## [Exercise]
According to the text about the Left of Center bookstore, what was the name of the exotic dance club that formerly used the building?

-------- Extract

The Left of Center adult bookstore closed its doors in April, but during its time its two sets of owners and managers accumulated scores of interesting items, some of them gained by attending prominent international porn conventions.
At those annual confabs they rubbed elbows with some the biggest adult movie stars, going out to dinner or just hanging out. As a result, they came home with some impressive memorabilia.
The shop, which unlike most suburban adult bookstores had about any genre you could ask for, ended a several-year run by clearing house of all its merchandise, at very deep price reductions, and the building has been put up for sale. Among the things it had available were dozens of autographed DVDs and posters from some of the most prominent names in the business. Most were for sale and were snapped up fairly quickly, but others were not offered for purchase. One of them was a bondage model, who signed her DVD, is shown doing acts that — let’s just put it this way — wouldn’t seem logistically possible.
The shop’s owners blamed the closing, in part, to a legal battle conducted against them by the city of Hudson, which claimed that it was selling paraphernalia that could be used for smoking drugs. They have said that all proper care was taken to ensure that such items were only used for legal purposes. A sign outside the club’s door on main street pointed to mounting legal costs, in the five-digit range, to defend themselves, and this helped put them out of business. They had catered to patrons in the east metro suburbs, who didn’t want to travel all the way into Minneapolis to obtain their adult items.
There weren’t as many patrons from the immediate area, who probably were squeamish about being seen going in. The shop was never fully accepted locally, as its location was not typical — it was nextdoor to a bike shop that catered to families with small children and was just over a block away from a church. (At least like the bike shop, Left of Center had a pair of very affectionate cats who wouldn’t let you leave without being petted).
The adult bookstore’s former use was an exotic dance club, called Centerfolds, which was even less popular among the local do-gooders, a group of whom picketed the joint for a while, claiming amongst other things that they feared it would bring prostitution. Oddly, there often were freedom of speech counter-picketers across the street, which created a kind of circus sideshow aspect.
The club made news all over the metro area, and I used that popularity to milk the story for all it was worth. I called my contact at the Minneapolis-based Star-Tribune, and he assigned a reporter to meet with me so I could feed him information and collect a nice tip fee. So I ended up sitting with the reporter, for an hour, in a car a block away, watching the picketers as I told him all I knew.
One thing that did not happen was use of a great photo I had of the picketers. Most metro papers are squeamish when it comes to use of a photo by a correspondent, even it its of great quality. Like with stories, the editors feel a need to have the content be their own, so they sent over a photog late at night and all he got was a shot of an empty doorway! But that’s what ran.
A different approach was taken by a prominent national legal publication, which wanted my photo for a story they were doing on the precedent set by the fight against the club. Turns out, despite being rich lawyers, they didn’t pay me anything.

----------------
-------- Data

Calculated properties

amorphous WO3 surface bearing 4.1 OH groups per square nanometer, a model of the native oxide on W metal, reaction O-[C3H9Si]* + MoCl5 → O-MoCl4* + [C3H9Si]Cl at a full inhibitor layer of (dimethylamino)trimethylsilane (bound by SiMe3(NMe2) + H* → SiC3H9* + C2H7N; 2.7 per nm²), 1.46 nm² cell
functional: HSE06-D3(BJ)//r²SCAN+rVV10
remark: not checked against measurements; a surface atom is drawn up, over an unknown barrier; an unconfirmed saddle; one patch of a glass that a learned potential made
E_TS relative to the separated reactants: 1.53 eV
activation barrier from the adsorbed state: 2.17 eV

H-covered Si(001)-2×1, with its top three layers of Ge, reaction H* + H* → H2(g) (recombinative desorption; both atoms leave one Ge atom) with both atoms from the first of two neighbouring top atoms that aren't dimerised (GeH-H and GeH-H), 2.36 nm² cell
functional: ωB97M-V//r²SCAN+rVV10
remark: not checked against measurements
ΔE_rxn (separated products): 1.04 eV
reaction energy with products still adsorbed: 1.21 eV

F in place of one Ru atom 4.2 Å below the Al/Ru-terminated RuAl(110) surface, F relaxes off the site
functional: r²SCAN+rVV10 on rescaled rev-vdW-DF2 geometries
remark: the same calculation in rev-vdW-DF2 missed its lab check on pure metals; the slab may have a lower magnetic state
substitutional formation energy E_f (μ_F from gaseous HF minus 1/2 H2, μ_Ru from bulk solid Ru): 2.57 eV

single O-for-Co substitution 3.0 Å under the mixed Co–Si termination of CoSi(100), O relaxes off the site
functional: r²SCAN+rVV10 on rescaled rev-vdW-DF2 geometries
remark: the same calculation in rev-vdW-DF2 missed its lab check on pure metals; the slab may have a lower magnetic state; the clean slab may be magnetic; run without spin, though it may be magnetic
substitution energy with O referenced to gas-phase H2O minus H2 and Co to ferromagnetic bulk Co: 2.55 eV

electron-impact fragmentation of PtF3 gas into the cation PtF2⁺ and the atomic anion F⁻
functional: r²SCAN-D4//ωB97X-D3(BJ)
remark: not checked against measurements
thermochemical onset at 0 K: 10.53 eV

rock salt Al0.67Sc0.33N with O on 6.25% of the anion sites and compensating vacancies on 2.08% of the cation sites, stress-free, one quasi-random Al31Sc16N45O3 cell
functional: r²SCAN+rVV10
effective number of nearest neighbors of O: 4.5
mean O bond length: 2.054 Å

alpha-quartz SiO2 in P3221, Mg on Si's site next to interstitial H, net spin 0 μB at charge +1 and 1 μB at charge 0, in a metastable form at charge +1
functional: HSE06
remark: it has rearranged away from the named sites; a lower electronic state was found; one vibration describes it poorly; such values missed their lab check
electron–phonon coupling strength (Huang–Rhys factor) in charge state +1, from the geometry of charge state 0: 50
effective phonon energy at charge +1, +1/0 configuration coordinate: 43 meV
electron–phonon coupling strength (Huang–Rhys factor) in charge state 0, from the geometry of charge state +1: 170
effective phonon energy at charge 0, +1/0 configuration coordinate: 28 meV
FWHM at 0 K of the luminescence from electron capture by a centre of charge +1: 0.87 eV

titanium disilicide in Fddd, hafnium on the silicon site (HfSi), rich limits set by the pure elements or spontaneous vacancies, ignoring other compounds
functional: optB86b-vdW on r²SCAN geometries
remark: not checked against measurements
E_sol(Hf), Ti-rich, μ_Hf = E_bulk(Hf): 0.46 eV
E_sol(Hf), Si-rich, μ_Hf = E_bulk(Hf): 1.29 eV

(0001) face of β-Si3N4 bearing 6.0 NH2 and 6.0 NH per 100 Å², reaction N-SiH2Cl* + NH2 → N-SiHCl* + NH3 (hydrogen abstraction by a radical; following N-H* + SiH2Cl2 → N-SiH2Cl* + HCl; the grafted Si is bonded to one NH of the surface), 1.50 nm² cell
functional: rev-vdW-DF2//r²SCAN+rVV10
remark: not checked against measurements
activation energy from the adsorbed state: -0.03 eV
TS energy relative to isolated reactants: -0.27 eV
reverse barrier from the adsorbed products: 0.91 eV
overall energy barrier including desorption (largest rise from any state to a subsequent one): 0.22 eV

gallium phosphide in F-43m, Si substituting for Ga at the (111) coherent twin boundary, a rotation twin, charge +1, relative to its site in the bulk on the polar fault's lower-energy side
functional: HSE06 on r²SCAN geometries (VASP)
remark: not checked against measurements; uncertain by about 0.005 eV from the potential step across the fault
site energy at 1.2 Å from the fault center toward the anion face (hexagonal stacking): 0.017 eV
E_site at d = 2.0 Å from the fault center (cation-face side, cubic layer): -0.012 eV

tantalum trialuminide in I4/mmm, cleavage fracture on (100) planes, D022 structure, cut between atomic planes 1.92 Å apart, with Ta and Al outermost on both sides
functional: r2SCAN
decohesion stress at 1.05 Å opening without atomic relaxation: 26.5 GPa
decohesion stress at 1.4 Å opening without atomic relaxation: 16.7 GPa
decohesion stress at 1.9 Å opening without atomic relaxation: 6.40 GPa
decohesion stress at 2.6 Å opening without atomic relaxation: 2.17 GPa
decohesion stress at 3.6 Å opening without atomic relaxation: 0.78 GPa

reaction of adsorbed N,N'-dimethylacetamidinate with adsorbed N2H4 to give adsorbed N,N'-dimethylacetamidine and adsorbed NH2NH on Ru(0001), HMe-amd: N,N'-dimethylacetamidine, Me-amd: N,N'-dimethylacetamidinate
functional: optB88-vdW//rev-vdW-DF2
remark: the same calculation in rev-vdW-DF2 missed its lab check
activation barrier with respect to the separately adsorbed reactants: 0.57 eV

----------------

## [Exercise result]
Centerfolds